How many variables can be pairwise anticorrelated

1k Views Asked by At

I am working on a computational project involving analysis of data. Each item of data that I have has a few hundred attributes; I have several million items of data. The attributes are essentially random variables and I am computing the correlation of each pair of variables. The formula to do that is:

$$ \rho_{xy} = \frac{\mathbb{E}( (X-\mu_{x})(Y-\mu_{y}) )}{\sigma_{x}\sigma_{y}}$$

where $X$ and $Y$ are the attributes. This value always lies between $+1$ and $-1$. Intuitively, if $\rho_{xy}\approx +1$ then $X$ and $Y$ typically differ from their respective means in the same way, i.e. if $X$ is above average then so is $Y$ and if $X$ is below average, then so is $Y$. This is called positive correlation. Similarly, if $\rho_{xy}\approx -1$ then $X$ and $Y$ typically differ from their means in opposite directions, i.e. if $X$ is above average, then $Y$ is below and vice versa. This is called negative correlation.

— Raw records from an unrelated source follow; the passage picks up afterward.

{"compound": "Zn4NiO5", "space_group": "No. 160", "method": "ML-r²SCAN+U", "remark": "without LO-TO splitting", "highest-frequency Γ mode without LO–TO splitting [cm-1]": 582}
{"compound": "Nd6SnGe2O15", "space_group": "No. 69", "method": "ML-r²SCANh", "remark": "without LO-TO splitting", "highest-frequency Γ mode without LO–TO splitting [cm-1]": 803}
{"compound": "Sr3Mg2Ag2As4", "space_group": "No. 164", "method": "ML-r2SCAN meta-GGA", "remark": "without LO-TO splitting", "highest-frequency Γ mode without LO–TO splitting [cm-1]": 261}
{"compound": "TlAg2AsS4", "space_group": "I-42m", "method": "ML-r²SCAN+rVV10", "remark": "without LO-TO splitting", "highest-frequency Γ mode without LO–TO splitting [cm-1]": 383}
{"compound": "IrRu7", "space_group": "No. 187", "method": "ML-r2SCAN meta-GGA", "remark": "without LO-TO splitting", "highest-frequency Γ mode without LO–TO splitting [cm-1]": 250}
{"compound": "calcium molybdenum oxide", "space_group": "No. 60", "method": "ML-r2SCAN meta-GGA", "remark": "without LO-TO splitting", "highest-frequency Γ mode without LO–TO splitting [cm-1]": 928}
{"compound": "SrPd2Sn2", "space_group": "I4/mmm", "method": "ML-r2SCAN meta-GGA", "remark": "without LO-TO splitting", "highest-frequency Γ mode without LO–TO splitting [cm-1]": 167}
{"compound": "Al4Si3CO14", "space_group": "No. 18", "method": "ML-r2SCAN meta-GGA", "remark": "without LO-TO splitting", "highest-frequency Γ mode without LO–TO splitting [cm-1]": 1394}
{"compound": "RbTiOF3", "space_group": "No. 147", "method": "ML-r²SCANh", "remark": "without LO-TO splitting", "highest-frequency Γ mode without LO–TO splitting [cm-1]": 827}
{"compound": "AgSnF5·H2O", "space_group": "Pc", "method": "ML-r²SCAN+rVV10", "remark": "without LO-TO splitting", "highest-frequency Γ mode without LO–TO splitting [cm-1]": 3534}
{"compound": "MnTiO3", "space_group": "P63cm", "method": "ML-r²SCAN+U", "remark": "without LO-TO splitting", "highest-frequency Γ mode without LO–TO splitting [cm-1]": 761}
{"compound": "Co2GeTi", "space_group": "Fm-3m", "method": "ML-r2SCAN meta-GGA", "remark": "without LO-TO splitting", "highest-frequency Γ mode without LO–TO splitting [cm-1]": 262}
| Formula | Theory | Remark | Elastic modulus (E) [GPa] |
|---|---|---|---|
| amorphous Hf54Te46 oxide | ML-r2SCAN+rVV10 | a learned potential made the glass | 78 |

From all of my data, I build a correlation matrix $C=[\rho_{ij}]$ which contains the correlation coefficient of the $i^{\text{th}}$ and $j^{\text{th}}$ variable in the $ij$-entry. I want to view this matrix as an edge-weighted graph and perform clustering. A "positive" clique would correspond to a number of pairwise positively correlated variables. It is clear that many variables can be pairwise positively correlated; so I could potentially see large "positive" cliques in the graph.

My question is: How many variables could I see that are pairwise negatively correlated? Intuition tells me probably only 2. But I cannot prove this. Basically, I want to define "negative" cliques--a set of nodes all of whose edges are weighted with (nearly) $-1$, and I want to know how large my "negative" cliques could be.

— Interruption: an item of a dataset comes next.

Predictions of a model fitted to DFT for possibly hypothetical materials (not simulated directly).

With ML-r²SCAN, we obtain for a neutral vacant Au site (VAu) in BaAuF$_6$ (space group P$\bar{1}$) (gold-rich environment) a formation energy E$_f$ of 6.24 eV. Calculations on a neutral vacant La site (VLa) in La$_3$Au$_3$Sb$_4$ (space group I$\bar{4}$3d) (lanthanum-rich environment) with ML-r²SCAN+rVV10 yield a formation energy E$_f$ of 5.66 eV.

Edit: Perhaps a better way to ask the question is: to what degree can "anti-correlation" be transitive? I.e. if $x$ is (strongly) anti-correlated to $y$, and $y$ is (strongly) anti-correlated to $z$, how strongly can $x$ and $z$ be anti-correlated?

Also, if there is a way to say how large this "negative" clique could be as a function of how near the edge weights are to $-1$ that would be helpful. The idea that there largest negative clique has 2 vertices is working on the assumption that I only have an edge when the weight is exactly $-1$. If I relax that to an edge when the weight is smaller than $-1+\epsilon$ (small $\epsilon$) then I can probably have slightly more than 2 vertices--how many more is the question (and how does that related to $\epsilon$).